Pre GPS i spent a night on the mountain one September. Bowhunting elk one afternoon , by dark I just knew I wasn't gonna find the truck after hours. Instead of wandering around I stayed put. Built a fire in front of a tall steep faced rock, cut some pine boughs to lay on and cover myself with, ate a half cooked /burnt grouse. Stayed up shivering all night in a long sleeve cotton camo shirt. It wasn't glamorous.
Early GPS days similar scenario. Missed a turn off a ridge in the dark and ended up in a hell hole of downfall and alders. The GPS was running me in circles in the timber. Finally gave up on the device and used my head to make it out ...on one of those dark nights you can't see anything.
Last incident was pre GPS too. Went for a spring hike in the Gallatin. Parked on the highway and headed straight up the mountain to wander around. Pea soup fog and raining. At some point I realized I had no idea where I was, it was pointless to continue. All water runs to the Gallatin so I thrashed my way down a creek.
Humbling, but gotta stay calm and think.
 
I got 'lost' in heavy fog just walking thru fields and sage brush once, just last season. I had a mile walk to the field I wanted to hunt and figured the fog would be burned off when I got there, or shortly after, since the sun was starting to peak thru it to the east. Made it to the field, walked a little way in, and waited 10 minutes with no sign of sun peaking, then called it and headed back since I needed to fly my falcon, didnt have all day to do it, and there had been no fog further down valley in the morning as I drove up.

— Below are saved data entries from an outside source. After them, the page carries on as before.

Relaxed structures: Cu2ZnSnO4

In Cu2ZnSnO4, one Cu atom in 8 (site 1 of 2) was replaced by Mg or In. All runs used one cell of 32 atoms, in which the atoms and the lattice relaxed.

Cu2ZnSnO4 (Pmm2), spin-polarized, relaxed in r2SCAN+D3(BJ)-ATM:
{"group": "Pmm2", "cell": {"a": 5.427, "b": 10.905, "c": 4.153}, "sites": [["Cu", "1a", 0, 0, 0.9194], ["Cu", "1b", 0, 0.5, 0.9195], ["Cu", "1c", 0.5, 0, 0.0328], ["Cu", "1d", 0.5, 0.5, 0.0309], ["O", "4i", 0.2493, 0.3754, 0.9809], ["O", "4i", 0.2495, 0.1245, 0.9821], ["Sn", "2g", 0, 0.25, 0.2536], ["Zn", "2h", 0.5, 0.25, 0.869]]}

Mg substituting for Cu (site 1 of 2) in Cu2ZnSnO4 (Pmm2), 1 in 8, spin-polarized, relaxed in r2SCAN+D3(BJ) (doubtful: the cells may differ in a second way, such as a distortion that only some of them made, so their differences needn't come from the stated change):
{"group": "Amm2", "cell": {"a": 10.857, "b": 10.532, "c": 8.087}, "sites": [["Cu", "2a", 0, 0, 0.7821], ["Cu", "2b", 0.5, 0, 0.1718], ["Cu", "2b", 0.5, 0, 0.7916], ["Cu", "4d", 0, 0.2425, 0.2866], ["Cu", "4e", 0.5, 0.2423, 0.2901], ["Mg", "2a", 0, 0, 0.1463], ["O", "8f", 0.1247, 0.1277, 0.8087], ["O", "8f", 0.1266, 0.1297, 0.2077], ["O", "8f", 0.3745, 0.129, 0.8082], ["O", "8f", 0.3747, 0.1277, 0.2107], ["Sn", "8f", 0.2503, 0.2214, 0.622], ["Zn", "4c", 0.2488, 0, 0.2873], ["Zn", "4c", 0.2513, 0, 0.8755]]}

Mg substituting for Cu (site 1 of 2) in Cu2ZnSnO4 (Pmm2), 1 in 8, spin-polarized, relaxed in rVV10 (doubtful):
{"group": "Amm2", "cell": {"a": 11.105, "b": 10.895, "c": 8.095}, "sites": [["Cu", "2a", 0, 0, 0.7741], ["Cu", "2b", 0.5, 0, 0.1882], ["Cu", "2b", 0.5, 0, 0.7859], ["Cu", "4d", 0, 0.2436, 0.2872], ["Cu", "4e", 0.5, 0.2444, 0.2959], ["Mg", "2a", 0, 0, 0.1583], ["O", "8f", 0.1237, 0.1267, 0.7992], ["O", "8f", 0.1254, 0.1278, 0.2175], ["O", "8f", 0.3759, 0.1266, 0.228], ["O", "8f", 0.3761, 0.1273, 0.803], ["Sn", "8f", 0.2512, 0.2309, 0.6133], ["Zn", "4c", 0.2483, 0, 0.2861], ["Zn", "4c", 0.2503, 0, 0.8557]]}

Mg substituting for Cu (site 1 of 2) in Cu2ZnSnO4 (Pmm2), 1 in 8, spin-polarized, relaxed in r2SCAN+D3(BJ)-ATM (doubtful: the cells may differ in a second way, such as a distortion that only some of them made, so their differences needn't come from the stated change):
{"group": "Amm2", "cell": {"a": 10.87, "b": 10.559, "c": 8.174}, "sites": [["Cu", "2a", 0, 0, 0.783], ["Cu", "2b", 0.5, 0, 0.1741], ["Cu", "2b", 0.5, 0, 0.7914], ["Cu", "4d", 0, 0.2428, 0.2862], ["Cu", "4e", 0.5, 0.2426, 0.29], ["Mg", "2a", 0, 0, 0.1486], ["O", "8f", 0.1247, 0.1277, 0.808], ["O", "8f", 0.1265, 0.1297, 0.2086], ["O", "8f", 0.3746, 0.1289, 0.8075], ["O", "8f", 0.3749, 0.1277, 0.212], ["Sn", "8f", 0.2504, 0.222, 0.6235], ["Zn", "4c", 0.2488, 0, 0.2839], ["Zn", "4c", 0.2512, 0, 0.872]]}

In substituting for Cu (site 1 of 2) in Cu2ZnSnO4 (Pmm2), 1 in 8, spin-polarized, relaxed in r2SCAN+D3(BJ) (doubtful: the cells may differ in a second way, such as a distortion that only some of them made, so their differences needn't come from the stated change):
{"group": "Amm2", "cell": {"a": 10.946, "b": 10.632, "c": 8.01}, "sites": [["Cu", "2a", 0, 0, 0.7838], ["Cu", "2b", 0.5, 0, 0.1713], ["Cu", "2b", 0.5, 0, 0.7859], ["Cu", "4d", 0, 0.2434, 0.296], ["Cu", "4e", 0.5, 0.2418, 0.2892], ["In", "2a", 0, 0, 0.1103], ["O", "8f", 0.1246, 0.1259, 0.8152], ["O", "8f", 0.1274, 0.1296, 0.214], ["O", "8f", 0.3737, 0.1276, 0.2101], ["O", "8f", 0.3751, 0.1286, 0.8033], ["Sn", "8f", 0.2523, 0.2224, 0.6225], ["Zn", "4c", 0.2518, 0, 0.2876], ["Zn", "4c", 0.2548, 0, 0.8713]]}

In substituting for Cu (site 1 of 2) in Cu2ZnSnO4 (Pmm2), 1 in 8, spin-polarized, relaxed in rVV10 (doubtful):
{"group": "Amm2", "cell": {"a": 11.191, "b": 11.008, "c": 7.968}, "sites": [["Cu", "2a", 0, 0, 0.7773], ["Cu", "2b", 0.5, 0, 0.1899], ["Cu", "2b", 0.5, 0, 0.7819], ["Cu", "4d", 0, 0.2446, 0.2947], ["Cu", "4e", 0.5, 0.2445, 0.2965], ["In", "2a", 0, 0, 0.1141], ["O", "8f", 0.124, 0.1253, 0.8046], ["O", "8f", 0.1265, 0.128, 0.2226], ["O", "8f", 0.3751, 0.1265, 0.23], ["O", "8f", 0.3764, 0.1271, 0.7991], ["Sn", "8f", 0.2546, 0.2324, 0.6128], ["Zn", "4c", 0.2505, 0, 0.2902], ["Zn", "4c", 0.2528, 0, 0.8487]]}

In substituting for Cu (site 1 of 2) in Cu2ZnSnO4 (Pmm2), 1 in 8, spin-polarized, relaxed in r2SCAN+D3(BJ)-ATM (doubtful: the cells may differ in a second way, such as a distortion that only some of them made, so their differences needn't come from the stated change):
{"group": "Amm2", "cell": {"a": 10.958, "b": 10.645, "c": 8.079}, "sites": [["Cu", "2a", 0, 0, 0.7865], ["Cu", "2b", 0.5, 0, 0.1722], ["Cu", "2b", 0.5, 0, 0.786], ["Cu", "4d", 0, 0.2433, 0.2956], ["Cu", "4e", 0.5, 0.242, 0.2886], ["In", "2a", 0, 0, 0.1109], ["O", "8f", 0.1245, 0.1259, 0.8155], ["O", "8f", 0.1271, 0.1296, 0.2137], ["O", "8f", 0.3739, 0.1276, 0.2108], ["O", "8f", 0.3752, 0.1285, 0.8029], ["Sn", "8f", 0.2523, 0.2227, 0.6238], ["Zn", "4c", 0.2517, 0, 0.285], ["Zn", "4c", 0.2547, 0, 0.8696]]}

Made my way back to the vehicle, only I was completely turned around and instead of going east went south, crossing a completely different fence and walking a ways into the field before realizing things were looking right. Only then did I look at the dog GPS to see where I was and realize my mistake, that I walked the wrong way and was an additional mile from the vehicle. Really eerie feeling, for sure.

Fog still hadnt burned off by the time I made it back.